Watertown Youth Hockey will soon start its popular Learn to Skate program, and coaches hope that eventually the young skaters will move on to the youth hockey teams.
Watertown Youth Hockey has been around since the early 1970s, if not longer, said Watertown Youth Hockey President Jason Tourville, who also coaches in the program. A few years ago the program shrank when multiple players moved to other programs in the area, but a new generation is coming up through the program.
There are some pros and cons about being a smaller program.
“The upside is the community, you get to know each other,” Tourville said. “When you lose kids you also lose the parent volunteers.”

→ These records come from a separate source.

1. Sr3MnO [Pm-3m]: vdW-DF2 formation energy -1.00 eV per atom
2. TaW4Mo4 [I4/mmm]: HSE06 calculated band gap 0.00 eV
3. Ca2Ga2O5 [Ima2, orthorhombic], [010] axis strained by +2.4%, remaining dimensions unchanged: mBJ calculated band gap 4.17 eV
4. ScMnH5 [C2/c, monoclinic]: HSE06 (remark: doubtful) volume 7.1 Å³ per atom
5. MgZn2O3 [P3m1, trigonal], [11-20] axis strained by +2.4%, remaining dimensions unchanged: GW (G0W0@r2SCAN) calculated band gap 2.94 eV [observed: MgZn2O3 (alloy, P63mc): band gap = 3.99 eV (film, optical transmission)]
6. Ru2Co3Si10 [R-3m, rhombohedral], at 5 gigapascals: r2SCAN density of states within about 0.4 eV of the Fermi level 0.355 states/eV per atom
7. Co7Ni5 [Pmm2, orthorhombic], uniaxial [001] strain of +3%: HSE06 (remark: doubtful) volume 11.9 Å³ per atom
8. Na2PtS2 [Immm, orthorhombic]: HSE06 (remark: doubtful) mean electron effective mass 0.41 electron masses
9. V4Ru8Ga3Si [Pmmm, orthorhombic], uniaxial [010] strain of -3%: r2SCAN density of states within about 0.4 eV of the Fermi level 0.488 states/eV per atom, energy relative to the unstrained cell 13.17 meV/atom, uniaxial stress, positive in tension -10.69 GPa
10. YSc2Al2N5 [I4/mmm, tetragonal]: r2SCAN density 4.500 g/cm³, mean distance to the nearest neighbour 2.099 Å, lattice constant a 3.180 Å, lattice constant c 22.10 Å, mean distance from the Al site to its 6 nearest neighbours 2.222 Å
11. WRh2 [I4/mmm, tetragonal]: MACE-MPA-0 (machine-learned potential) bulk modulus 261 GPa
12. CsCl-type calcium telluride, at 1.5 gigapascals: r2SCAN50 calculated smallest direct gap 2.407 eV
13. FeCo6Pd [Pmm2, orthorhombic]: PBEsol formation energy 0.06 eV per atom
14. Au2CdZn [I4/mmm, tetragonal]: SCAN density of states within about 0.2 eV of the Fermi level 0.237 states/eV per atom, mean Fermi velocity 14.96 10⁵ m/s
15. C6H7BrO3 [P1, triclinic]: LDA (remark: doubtful: it includes the strain energy of another functional's geometry) formation energy -0.35 eV per atom
16. RuPd3Ge2Si2 [P4mm, tetragonal], biaxially strained by +0.75% in the (001) plane: r2SCAN density of states within about 0.2 eV of the Fermi level 0.186 states/eV per atom, spin polarisation near the Fermi level 15.96 %, largest spin moment on one atom 0.607 μB, energy relative to the unstrained cell 1.019 meV/atom, mean in-plane stress, positive in tension 1.657 GPa
17. Ti3Co2NiSi3 [P3m1], on the lattice of Hf3Co2NiSi3: r2SCAN+rVV10 density of states within about 0.2 eV of the Fermi level 0.444 states/eV per atom
18. Pb5MgSe3Te3 [P3m1], -1.5% biaxial strain in the (11-20) plane: PBEsol energy relative to the unstrained cell 3.768 meV/atom, mean in-plane stress, positive in tension -1.349 GPa
19. In3AlP2Sb2 [P-4m2]: PBEsol volume 28.0 Å³ per atom
20. NbSn4 [I-42m, tetragonal]: PET-OMat-S (machine-learned potential) shear modulus (Hill average) 26.99 GPa, Young's modulus (Hill average) 71.08 GPa, elastic constant C11 77.53 GPa, elastic constant C12 49.27 GPa, elastic constant C13 56.87 GPa, elastic constant C33 117.6 GPa
21. VAg3 [Pm-3m, cubic]: WC net magnetic moment 0.87 μB per atom
22. ZrTi2Si2 [P4/mbm, tetragonal], uniaxial [001] strain of -3%: PBEsol volume 15.6 Å³ per atom
23. C10H14FeN4O12 [P-1, triclinic], at 4 gigapascals: PBEsol+SOC net magnetic moment 0.10 μB per atom
24. Ag2CdSnS2Se2 [Fmm2, orthorhombic]: r2SCAN lattice constant a 8.204 Å, lattice constant b 8.418 Å, lattice constant c 12.15 Å, density 5.296 g/cm³, mean distance to the nearest neighbour 2.506 Å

crystal, space group, system, method, remark, result, experimental value
Ba3Cu6SiGe2, C2/m, "C2/m chemical order, 67% hetero-pairs", hybrid DFT (HSE06), -, electronic density of states near the Fermi level (within about 0.4 eV) 0.325 states/eV per atom, -
Pt4Ag3Sn, I4/mmm, -, DFT (r2SCAN), -, crystal density 15.42 g cm⁻³; mean nearest-neighbour distance 2.807 Å; cell parameter a 4.138 Å; unit-cell parameter c 15.38 Å; average Ag-site bond length (12 nearest neighbors) 2.865 Å, -
NaCl-type ytterbium arsenide, -, -, DFT (PBEsol), doubtful, mean nearest-neighbour distance 2.821 Å; cell parameter a 5.642 Å; average Yb-site bond length (6 nearest neighbors) 2.821 Å, a = 5.698 Å (NaCl type)
C15H10O2, P-1, at 1.5 gigapascals, rVV10, -, directional harmonic mean hole mass ⟨1/m_h*⟩⁻¹ 1.768 m₀, -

[DFT (r2SCAN)] Pd₃Pt₄ (Immm, orthorhombic): normalized volume derivative of the magnetic moment, (V/M)(dM/dV) = 5.42, incompressibility K = 225 GPa
[hybrid DFT (HSE06)] Li₄AlSbO₆ (C2, monoclinic): computed direct band gap = 6.20 eV, computed E_gap with SO coupling = 6.01 eV, computed direct gap Eg,dir with spin-orbit coupling included = 6.20 eV
[hybrid DFT (HSE06)] TlCuCr₄Se₈ (F4̄3m, cubic): computed band gap = 0.0 eV
[DFT (r2SCAN)] Zr₂NiZn₁₆ (R3m, rhombohedral): E_form = -0.2 eV atom⁻¹
[r2SCAN+rVV10] Cs₂LiHgBr₅ (Cmc2₁, orthorhombic): E_above_hull = 29 meV/atom, cohesive energy of the solid = 2.73 eV atom⁻¹, D_calc = 4.53 g/cm^3, formation energy per atom including spin-orbit coupling = -1.471 eV atom⁻¹
[DFT (r2SCAN)] BaAlGeF (P4/nmm, tetragonal): absolute value of eQV_zz/h at the aluminum nucleus = 1.02 MHz, position of the highest-frequency peak in the aluminum NQR spectrum = 0.305 MHz, principal component of the electric field gradient at the germanium site = -3.06 ×10²¹ V/m², electric field gradient asymmetry η at the germanium nucleus = 0.00, absolute value of eQV_zz/h at the germanium nucleus = 14.5 MHz, position of the highest-frequency peak in the germanium NQR spectrum = 2.42 MHz
[DFT (r2SCAN)] Mg₈NiSn₂ (Immm, orthorhombic): bulk modulus K = 49 GPa
[r2SCAN shifted to the HSE06 gap] CaGeSeO₆ (P3̄1c, trigonal): real part of the refractive index at 589 nm with the electric field perpendicular to c = 1.86, nc(589 nm) = 1.81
Simulation summary

Within r2SCAN+U, AgNiIrF6 (space group P-31c) is found to have an average QTAIM atomic volume of Ag of 20.3 Å^3, an average QTAIM atomic volume of Ni of 9.0 Å^3, an average QTAIM atomic volume of Ir of 14.5 Å^3 and an average QTAIM atomic volume of F of 13.8 Å^3.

Calculated properties

α-cristobalite SiO2(101) with 4.9 F per nm², etch step (*O)SiF3 + HF(g) → *OH + SiF4(g) (HF breaking the last Si-O back bond; once the site has reacted with 2 HF), 1.63 nm² cell | transition-state theory on rev-vdW-DF2//r2SCAN+rVV10 (remark: r2SCAN+rVV10 missed its lab check on barriers) | log10 of the forward rate per vacant site (s⁻¹) from the gas at a reactant partial pressure of 1 Torr and 25 °C: -12.2 | log10 of the forward rate per vacant site (s⁻¹) from the gas at a reactant partial pressure of 1 Torr and 250 °C: -6.1 | log10 of the forward rate per vacant site (s⁻¹) from the gas at a reactant partial pressure of 1 Torr and 600 °C: -2.8 | log10 of the elementary-step rate constant in s⁻¹ from the adsorbed state at T = 25 °C: -7.1 | log10 of the elementary-step rate constant in s⁻¹ from the adsorbed state at T = 250 °C: 1.0 | log10 of the elementary-step rate constant in s⁻¹ from the adsorbed state at T = 600 °C: 5.3
Ge(111), with one H on each top Ge atom, etch step (*Ge)3GeH + H2(g) → (*Ge)2GeH2 + *GeH (H2 breaking the Ge-Ge back bond), 1.25 nm² cell | transition-state theory on r2SCAN+rVV10 (remark: this method missed its lab check on barriers) | log10 of the forward rate per vacant site (s⁻¹) from the gas at a reactant partial pressure of 1 Torr and 25 °C: -41.9 | log10 of the forward rate per vacant site (s⁻¹) from the gas at a reactant partial pressure of 1 Torr and 250 °C: -21.9 | log10 of the forward rate per vacant site (s⁻¹) from the gas at a reactant partial pressure of 1 Torr and 600 °C: -11.3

| Compound | Space group | Case | Functional | Remark | Hole mass (harmonic mean over directions) [m_e] | lab value |
|---|---|---|---|---|---|---|
| Ag2 Cu1 Nb1 S3 Te1 | #9 | - | optPBE-vdW | - | 0.727 | - |
| C14H8N2 | #4 | at 3 gigapascals | r2SCAN+rVV10 | doubtful: this method may have relaxed the cell to another structure than the given one | 1.790 | - |
| Ga2 Te3 | #109 | - | vdW-DF2 | - | 0.298 | Ga2 Te3 (α, cubic, F-43m): hole mass 0.23 m_e |
| Ag1 Ga1 Se2 | #72 | - | v2-sregTM | - | 0.911 | - |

Simulation summary

Compound  Space group  System  Functional  (100) surface energy (lowest-energy termination) [J/m²]
SiO2  I4/mmm  face: (1 0 0)  DFT (r2SCAN)  1.09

WYH parent Tim Bergevin said that the hockey program helped him and his family get to know people when they moved to Watertown a few years ago.

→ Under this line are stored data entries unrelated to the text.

First-principles data

Compound	Symmetry	Case	Functional	Remark	Result
Cd5STe3Se	Cm	-	PET-MAD-S 1.6 (machine-learned potential)	-	elastic Debye temperature 214.5 K
TiNbSi	P-62m	-	PET-MAD-S 1.6 (machine-learned potential)	-	lowest optical phonon at the zone centre (negative if imaginary) 152.3 cm⁻¹
Sc8Si3Te4Se	R-3m	-	r²SCAN+SOC	-	density of states within about 0.4 eV of the Fermi level 0.332 states/eV per atom
KNiIrCl6	P312	neutral H interstitial, 27-atom cell	PBEsol+DMFT	-	largest lasting moment of a d shell in the paramagnet 1.887 μB; largest instantaneous moment of a d shell 1.919 μB
Ir3Rh5Co8	P3m1	-	hybrid DFT (HSE06)	doubtful: the cell isn't fully relaxed	density of states within about 0.4 eV of the Fermi level 0.523 states/eV per atom; spin polarisation near the Fermi level -14.96 %; largest spin moment on one atom 2.372 μB
Hg3ZnS2Se2	Cmm2	neutral Zn vacancy, 32-atom cell, from the pure elements	r²SCAN+SOC	doubtful: it includes the strain energy of another functional's geometry	formation energy 3.41 eV
NbPtGe	P21/m	neutral Nb vacancy defect (next to 5 Ge and 5 Pt), cell size N_atoms = 36	DFT (PBEsol)	-	density of states within about 0.4 eV of the Fermi level 0.572 states/eV per atom
InGaNAs	Pmc21	C substituting for N, 1 out of 8	hybrid DFT (HSE06)	-	computed gap between filled and empty levels 0.000 eV
Rb2LaOsO6	Fm-3m	-	MACE-MPA-0 (machine-learned potential)	-	longitudinal speed of sound in a polycrystal 5.160 km/s; transverse speed of sound in a polycrystal 2.746 km/s; elastic Debye temperature 361.7 K
NbSe2IBr	P-1	S substituting for I, 1 out of 6	r²SCAN+D3(BJ)	-	lattice constant a 6.799 Å; lattice constant b 6.853 Å; lattice constant c 7.648 Å; mean distance from the doped site to its 2 nearest neighbours 2.494 Å; change in volume per atom -1.476 %
CuAsSe(100) surface	Pnma	5.8 Å slab	DFT (r2SCAN)	-	mean distance to the nearest neighbour 2.325 Å; distance between the film's outermost nuclei 4.069 Å; shortest distance between two atoms 2.317 Å
Pb3SSe2(010) surface	P21/m	4.3 Å slab	WC	-	ionization potential 4.71 eV
AlB2P2As	C2	-	hybrid DFT (HSE06)	-	lattice constant a 10.78 Å; lattice constant b 4.937 Å; lattice constant c 7.002 Å
Zn6S5Se	Pm	neutral S vacancy defect (site 4 of 5), 24-atom cell, μi = μi(pure element)	DFT (PBEsol)	-	formation energy 3.82 eV
Na6MgSn2(010) surface	C2/m	10.9 Å slab	r²SCAN+SOC	doubtful: it includes the strain energy of another functional's geometry	surface energy 0.39 J/m2
AgBi3O4Br2	Amm2	Ge substituting for Bi (site 2 of 3), 1 out of 9	hybrid DFT (HSE06)	-	computed widest gap near the Fermi level 1.739 eV; computed gap between filled and empty levels 1.739 eV; net spin moment of the cell 1 μB; largest spin moment on one atom 0.195 μB
RbVBr3	-	thin (10-10)-oriented layer, slab thickness of about 13 Å	DFT (PBEsol)	-	largest spin moment on one atom 2.591 μB
Ag2ZnF5(001) surface	Cmcm	10.6 Å slab	DFT (r2SCAN)	-	work function 7.15 eV
neodymium phosphide	Fm-3m	-	LDA+U+SOC	-	computed band gap 0.00 eV
Co4Ni5Pt	Amm2	-	hybrid DFT (HSE06)	doubtful: it includes the strain energy of another functional's geometry	formation energy -0.17 eV/atom
Au3In5Sb(010) surface	Imm2	13.9 Å slab	hybrid DFT (HSE06)	-	computed band gap 0.00 eV
Hf3NbC2Si2(11-20) surface	P3m1	4.8 Å slab	DFT (r2SCAN)	-	mean distance to the nearest neighbour 2.240 Å; distance between the film's outermost nuclei 3.310 Å; shortest distance between two atoms 2.040 Å
PdAl6Ge2	P31m	neutral Ge vacancy defect, cell size N_atoms = 27	MN15-L	-	density of states within about 0.4 eV of the Fermi level 0.268 states/eV per atom
Ti2Ru3IrAl2	P4/mmm	neutral antisite Ti on the Ru sublattice (next to 8 Ti), 32-atom cell, μi = μi(pure element)	optB86b-vdW	doubtful: it includes the strain energy of another functional's geometry	formation energy 1.81 eV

## Yb3InC (No. 221), Si_C defect, 1 in 7
PBEsol results
N(E) within ~0.4 eV of EF: 5.477 states/eV per atom

## chromium selenide bromide (CrSeBr) (No. 156), atomically thin sheet, 2 layers
LDA results
remark: doubtful
electron affinity: 4.36 eV

## SrZn2P2 (No. 164), Al_Zn defect, 1 in 12
r2SCAN results
a-axis length: 4.094 Å
lattice constant c: 7.084 Å
average bond length at the dopant site (4 nearest neighbors): 2.410 Å
volume change per atom: 0.258 %

## tin sesquioxide (Sn2O3), Bi_Sn defect (6-fold site) in a sheet, 1 in 12
MS-PBEl results
remark: doubtful
valence band maximum below the vacuum level: 5.58 eV

## BaNi2Si (No. 59), (100)-oriented surface, 4.0 Å film
MACE-MPA-0 (machine-learned potential) results
surface energy: 1.01 J/m^2

## ScPdSi (No. 157)
HSE06 results
N(E) within ~0.4 eV of EF: 0.399 states/eV per atom

## MgHf2S4 (C2/m)
r2SCAN results
V/N: 19.7 Å³/atom

## Cd4ZnS5 (No. 82), Br_S defect (next to 4 Cd), 1 in 15
LAK results
remark: doubtful: it includes the strain energy of another functional's geometry
substitutional energy: 1.07 eV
First-principles data

According to PET-MAD-S 1.6 (machine-learned potential), neutral Vac(Si) (next to 5 Si, 3 Ti and 2 V) in V2TiSi6 in C222 (36-atom cell, from the pure elements) has a formation energy of 2.04 eV.
At the optB88-vdW level, As(Ge) (next to 3 In) in In2Ba3Ge4 in C2/m (1 in 12) (remark: doubtful: it includes the strain energy of another functional's geometry) shows a substitution energy of -0.59 eV.
At the DFT-PBEsol level, neutral O(i) in Pt5S5Se4Te in P3m1 (45-atom cell, from the pure elements) (remark: doubtful: it includes the strain energy of another functional's geometry) shows a formation energy of -1.29 eV.
At the DFT-r2SCAN level, the (10-10) face of LiF2H in R-3m (4.3 Å film) shows a computed smallest direct gap of 6.048 eV.
At the r2SCAN+rVV10 level, a two-dimensional crystal of CoMg2Br6 in P-31m (1 layer) shows an electron effective mass of 3.17 electron masses.
According to DFT-r2SCAN, Dy(Y) in IrY6O12 in R-3 (1 in 12) has a net spin moment of the cell of 11 μB and a largest spin moment on one atom of 5.019 μB.
At the EV93 level, Hg(In) in wolframite indium orthotantalate (1 in 8) shows a net spin moment of the cell of 0.997 μB and a largest spin moment on one atom of 0.205 μB.
At the DFT-r2SCAN level, the (11-20) face of Mo3W4 in R3m (8.9 Å film) shows a mean distance to the nearest neighbour of 2.670 Å, a distance between the film's outermost nuclei of 6.593 Å and a shortest distance between two atoms of 2.658 Å.
According to DFT-PBEsol, neutral Hf(Ti) in Ti2WHfO8 in Cmmm (24-atom cell, from the pure elements) has a formation energy of -0.73 eV.
At the DFT-PBEsol level, AuRhGeSe4 in Imma shows a formation energy of -0.30 eV per atom.
At the BLYP level, Al3ScCu4Sr4N4 in I4mm shows a density of states within about 0.4 eV of the Fermi level of 0.269 states/eV per atom.
According to DFT-r2SCAN, neutral V(Ti) in Ti3Zr3Ge2P in P-62m (27-atom cell) has a density of states within about 0.4 eV of the Fermi level of 0.668 states/eV per atom.
At the DFT-PBEsol level, Ag2FeLa5 in Pbam shows a volume of 28.2 Å³ per atom.
According to HISS, the (10-10) surface of Fe7GaAl4 in P-3m1 (10.5 Å film) (remark: doubtful: it includes the strain energy of another functional's geometry) has a surface energy of 1.73 J/m².
At the DFT-PBEsol level, PbZnSe2 in P4/mmm shows a transverse speed of sound in a polycrystal of 1.892 km/s and an elastic Debye temperature of 218.8 K.
According to mBEEF, In2Y7Se3 in C2/m has a density of states within about 0.4 eV of the Fermi level of 0.761 states/eV per atom.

“Being new to hockey I love the community aspect and friendships,” Bergevin said.
The cost to play has remained level for the past four years, Tourville said. One way they have done this is to share ice time with other programs, such as Belmont.
Watertown Youth Hockey has an instructional program, and travel teams for 8 and under (Mites), 10 and under (Squirt), and 12 and under (Peewee).

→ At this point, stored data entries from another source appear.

{"compound": "clean Mo(110) surface", "system": "reaction MoO2Cl2 → MoO2Cl* + Cl* at a full inhibitor layer of (diethylamino)trimethylsilane (bound by SiMe3(NEt2) → C4H10N* + SiC3H9*; 1.3 per nm²), less one molecule per cell,, 1.54 nm² cell", "method": "r2SCAN+rVV10", "remark": "not checked against measurements", "reaction energy to the adsorbed products, relative to the separated reactants [eV]": -5.83}
{"compound": "wurtzite AlN", "system": "Er dopant on an Al site (Er_Al)", "method": "r2SCAN with HSE06 band edges + a polaron self-interaction correction", "0–0 transition energy for electron capture starting from charge state +1 [eV]": 5.16, "relaxation energy for electron capture in charge state +1 [eV]": 0.63, "mean phonon energy of the q → q − 1 electron-capture transition with q = +1 [meV]": 72, "lower bound on the HR factor for electron capture at charge +1": 8.7, "classical energy barrier to non-radiative electron capture by the defect in charge state +1 [eV]": 8.20, "luminescence band width at room temperature for capture of an electron by the defect with charge +1 [eV]": 0.53}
First-principles data

Task: estimate the r2SCAN result for chalcopyrite MgSiAs₂.
Answer: energy release (−ΔE) on reactive uptake of O₂ 9.31 eV per molecule and relative mass taken up as O₂ in the first step 12.7 %

Q: What does r²SCAN+rVV10 give for InGaSeS2 (Cmc21)?
A: The energy release (−ΔE) on reactive uptake of O₂ is 4.67 eV per molecule and the relative mass taken up as O₂ in the first step is 4.9 %.

Task: estimate the r²SCAN+rVV10 result for NbAg₃Te₄ (P4̄3m) (remark: the crystal is unstable).
Answer: energy release (−ΔE) on reactive uptake of O₂ 7.36 eV per molecule

Task: estimate the r²SCAN+rVV10 result for Zn₂TeSe (R3m) (remark: the crystal is unstable).
Answer: energy release (−ΔE) on reactive uptake of O₂ 4.77 eV per molecule

Q: What does r2SCAN give for Nb₃Ti₂B₆ (Cmmm) (species: O2)?
A: The energy release (−ΔE) on reactive uptake of O₂ is 10.37 eV per molecule and the relative mass taken up as O₂ in the first step is 2.0 %.

Q: What does r2SCAN give for Al₂InP₃ (Imm2)?
A: The energy release (−ΔE) on reactive uptake of O₂ is 9.06 eV per molecule and the relative mass taken up as O₂ in the first step is 18.3 %.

The program made strides last year, when teams at three different levels (Peewee, Squirt and Mite divisions) played in the Valley Hockey League championship games. The Pewees and Squirts A teams won the championship.
The Learn to Skate program starts at age 4, and kids under 4 can join with approval from the program. The skating program is run by Sharper Edge Skating School.
“We bring in professional instructors to come in and work with kids,” Tourville said.
Tourville hopes to see more children transition from the Learn to Skate program to the hockey program.
“A lot of people are interested in skating, 120 to 140 kids are skating,” Tourville said. “Of those, 20 or so move on to Learn to Play Hockey.”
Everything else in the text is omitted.